I’m looking for some background statistics on Julia and its ecosystem for a talk I’m preparing. In particular, I’d be interested in the evolution of number of downloads and the amount of code sharing in the ecosystem (I want to demonstrate The Unreasonable Effectiveness of Multiple Dispatch).
Do we have a repository where such information is gathered?
I appreciate all pointers to useful charts, plots, etc.!
Download statistics are generally a pretty bad measure of code use (e.g., 95% might just come from CI / CRON jobs). Currently there isn’t a good place to track that, but it might change in the future (e.g., GitHub registry statistics which is in beta phase, Pkg handling, etc.). One measure you could look at it is reverse dependencies. That you could get with DependenciesParser.jl and maybe LightGraphs.jl for visualizations.
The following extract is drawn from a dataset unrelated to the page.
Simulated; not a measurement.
{"formula": "LaNi10Si2", "space_group": "P4/nmm", "property": "Bader charges", "method": {"name": "r²SCAN, with Bader's analysis of the density", "program": "our DFT code", "known_error": "In our tests on over 100 crystals, our DFT code's and VASP's mean charges of an element differed by 0.01 e in the median, and by about 0.3 e at most, in perchlorates, where our DFT code's match a calculation with all the electrons."}, "notes": ["Sites are numbered by element in the order of the structure's list, and are given only where an element's atoms differ by 0.05 e or more.", "A Bader charge is not an oxidation state: in a salt it's usually smaller, and in an alloy it also counts how the atoms share the space.", "Our own script averages the atoms' charges, and gives any maximum of the density on a bond between two like atoms of a non-metal or metalloid to those atoms.", "Electrons between the atoms, as in an electride, count as an atom's unless the density has a maximum there."], "caution": "The crystal's structure or ground state is in some doubt; see the notes after the results.", "values": {"mean_charges_e": {"La": 1.47, "Ni": -0.21, "Si": 0.31}, "charges_of_unlike_sites_e": {"Ni1": -0.32, "Ni2": -0.31, "Ni3": -0.05}, "mean_basin_volumes_Å3": {"La": 18.0, "Ni": 11.7, "Si": 11.4}}, "structure": {"origin_choice": 2, "cell": {"a": 8.235, "c": 4.651}, "sites": [["La", "2c", 0.25, 0.25, 0.2062], ["Ni", "4d", 0, 0, 0], ["Ni", "8i", 0.25, 0.015, 0.7227], ["Ni", "8i", 0.25, 0.6061, 0.2314], ["Si", "4e", 0, 0, 0.5]], "relaxed_in": "r²SCAN", "starting_structure": "a guess, made by putting other elements into another crystal's structure, and relaxing or resizing it with learned potentials"}, "ground_state": {"method": "r²SCAN", "program": "our DFT code", "energy_above_hull_meV_per_atom": 42, "magnetic_order": "antiferromagnetic", "kind_of_order_is_decided_in_this_method": false}, "notes_on_the_results": {"notes": ["The remaining notes are on the crystal's structure and ground state.", "The magnetic order is undecided, since the lowest states are too close to rank with confidence. DFT often gives a metal weak moments that the real one lacks, so this one's may not be real."]}, "run_times": {"this_property": ["Our DFT code, r²SCAN single point with Bader charges (26 atoms, 300 k-points, spin-polarised): 5.8 min on 16 vCPUs (Intel Xeon)."]}}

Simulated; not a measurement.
{"formula": "K3TmV2O8", "space_group": "P-3m1", "property": "Bader charges", "method": {"name": "r²SCAN, with Bader's analysis of the density", "program": "our DFT code", "known_error": "In our tests on ten compounds of lanthanides with 4f in the core, our DFT code's charge on the lanthanide was 0.03 to 0.08 e higher than VASP's, and no other element's differed by more."}, "notes": ["Sites are numbered by element in the order of the structure's list, and are given only where an element's atoms differ by 0.05 e or more.", "A Bader charge is not an oxidation state: in a salt it's usually smaller, and in an alloy it also counts how the atoms share the space.", "Our own script averages the atoms' charges, and gives any maximum of the density on a bond between two like atoms of a non-metal or metalloid to those atoms.", "The remaining notes are on the crystal's structure and ground state.", "Tm is calculated as trivalent, with its 4f electrons held in the core, so their moment and levels are left out. Its PAW file is pslibrary's, regenerated with an added f projector that was set by agreement with VASP.", "Tm's empty 4f level may really lie below the conduction band, and narrow the gap.", "The gap in r²SCAN is usually too narrow, unless a real 4f level lies inside it."], "structure": {"cell": {"a": 5.872, "c": 7.491}, "sites": [["K", "1a", 0, 0, 0], ["K", "2d", "1/3", "2/3", 0.3179], ["Tm", "1b", 0, 0, 0.5], ["V", "2d", "1/3", "2/3", 0.7579], ["O", "2d", "1/3", "2/3", 0.9774], ["O", "6i", 0.1738, 0.8262, 0.6758]], "relaxed_in": "r²SCAN", "starting_structure": "a measured one from the Crystallography Open Database"}, "values": {"mean_charges_e": {"K": 0.87, "Tm": 2.25, "V": 2.24, "O": -1.17}, "charges_of_unlike_sites_e": {"O1": -1.02, "O2": -1.21}, "mean_basin_volumes_Å3": {"K": 19.3, "Tm": 12.2, "V": 7.5, "O": 17.3}}, "ground_state": {"method": "r²SCAN", "program": "our DFT code", "energy_above_hull_meV_per_atom": 0, "magnetic_order_without_4f_moments": "none"}, "run_times": {"this_property": ["Our DFT code, r²SCAN single point with Bader charges (14 atoms, 240 k-points): 15 s on 4 vCPUs (AMD EPYC)."]}}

The core ecosystem probably revolves around StatsBase.jl and StatsModels.jl. GLM.jl providing the most common vanilla regression analysis functionality. JuliaStats has a few other packages. The machine learning ecosystem is a bit different if you are interested in that.
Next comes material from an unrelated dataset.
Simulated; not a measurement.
{"formula": "La6CSe3S2", "space_group": "C2/m", "property": "plasma frequency and Fermi velocity", "method": {"name": "r²SCAN+rVV10", "program": "The DFT code and BoltzTraP2 26.3.1", "known_error": "In our tests on 28 metals, its plasma frequencies missed the measured ones by 13% in the median and were mostly too high, most of all in the magnets Fe and FeSn, at 1.7 and 2.6 times the measured."}, "notes": ["BoltzTraP2 interpolated the bands from 553 irreducible k-points. The sums over the Fermi surface are at 300 K, without spin–orbit coupling. The plasma frequency is Drude's, unscreened. All electrons are taken to have one mean free path λ, which isn't calculated. Correlations that make electrons heavier are left out."], "values": {"plasma_frequency_eV": 3.25, "rms_fermi_velocity_1e5_m_per_s": 5.16, "resistivity_times_mean_free_path_1e-16_ohm_m2": 24.9, "lowest_plasma_frequency_eV": 2.83, "highest_plasma_frequency_eV": 3.46, "resistivity_times_mean_free_path_along_best_axis_1e-16_ohm_m2": 22.2, "resistivity_times_mean_free_path_along_worst_axis_1e-16_ohm_m2": 31.3}, "structure": {"cell": {"a": 7.211, "b": 12.483, "c": 7.345, "beta": 109.1}, "sites": [["La", "4i", 0.2369, 0, 0.7755], ["La", "8j", 0.2297, 0.156, 0.2213], ["C", "2a", 0, 0, 0], ["Se", "2d", 0, 0.5, 0.5], ["Se", "4h", 0, 0.1723, 0.5], ["S", "4g", 0, 0.3341, 0]], "relaxed_in": "r²SCAN+rVV10", "starting_structure": "a calculated one from the Alexandria database"}, "ground_state": {"method": "r²SCAN+rVV10", "program": "dft", "energy_above_hull_meV_per_atom": 0, "magnetic_order": "none"}, "notes_on_the_results": {"notes": ["The plasma frequency is 3.46 eV along b, 3.43 at 3° from a and 2.83 at 3° from the normal to the ab plane, with a root mean square of 3.25. On their own k-mesh, these sums have 0.40 states per eV and atom at the Fermi level.", "The resistivity times λ is 22.2 × 10⁻¹⁶ Ω m² along b, 23.0 at 6° from a and 31.3 at 6° from the normal to the ab plane, with a harmonic mean of 24.9."]}, "run_times": {"this_property": ["r²SCAN+rVV10 single point with band energies, 5 runs (12 atoms, 160 k-points): from 19 s (bands at 77 k-points) to 45 s (bands at 553 k-points) on 16 vCPUs (AMD EPYC), summing to 2.5 min.", "BoltzTraP2, band interpolation and Boltzmann transport, 3 runs (12 atoms): from 4 s (5 bands, 77 irreducible k-points) to 5 s (6 bands, 553 irreducible k-points) on 4 vCPUs (AMD EPYC), summing to 14 s.", "Together these used 40 vCPU-minutes."]}}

Following @Nosferican’s suggestion I tried to extract some ecosystem statistics/graphs using DependenciesParser.jl. You can find the code here. I obtained the following plots:
Forward dependencies (on how many packages does a given package depend)
The packages in the inner circle are “core” in that they define essential data types or functions, while the outer shell of packages are big “application packages”. If you will, this indicates a good reuse of existing implementations of data types.